Wednesday, May 21, 2003

On friday I was supposed to take my last Psych test and I managed to read the wrong chapters. I don't know why but I knew the chapters were 16 and 17 but for some reason my mind said 6 & 7 and so hence, I did the wrong chapters. I am so tired of this shit. Reading the wrong chapters, getting everything all messed up and not knowing what to do. But it's ok, I think it is going to be alright. I managed to get a different time for the test and I went today to take it but he was sick so it gives me more days to study. I went to register today, I got a hold on my account, which means I have to wait for my tuition bill to clear out and the credits to be added. Joesten pointed out and I almost forgot I had to take a math (gateway) test. So I must remember that. I also have to hand in the cs letter to all the cc's Blecherman named bc I totally forgot about that too. That leaves a few more tasks and then I must take the test for Psychology and register for classes. I think I have regained more control of my life now.
Oh, and today I got a certificate of merit award from Poly for APO. First award I got from Poly. And guess who nominated me?! Sunil! Sunil's the best :) hehe, he's a really cool kid. I also got a letter in the mail today about a job offer. They are hiring at Vector, and it is near my house. It pays well hopefully the location is okay. I am going to take c++ over the summer, hopefully this works out well. If it doesn't go together, then it wasn't meant to be.
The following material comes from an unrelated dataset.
Calculated properties

Crystal  Symmetry  Case  Functional  Remark  Generalized stacking fault energy (GSFE) at the end of the slip path, relaxed only normal to the fault plane [mJ/m²]
CuAu  P4/mmm, No. 123  1/6[11-2](111) slip  PBEsol on r²SCAN geometries  not checked against measurements  222
NiGa  Pm-3m, No. 221  1/2[1-11](110) slip  RPBE on r²SCAN geometries  not checked against measurements  422
RhAl  Pm-3m, No. 221  1/2[1-11](110) slip  RPBE on r²SCAN geometries  not checked against measurements  1131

I hope my mom stops screaming. I am going to go nuts the next time she blows up at me. She doesn't even blow up, she senselessly screams and expects us to listen to orders and make sense of it. It causes me to collapse into a chaotic mental state and then relax when she tells me to go away. This is really bad. I am going to control my life. It's mine and she shouldn't have control over it. I will control my life. I will control my life. This will work. This will work. This will work.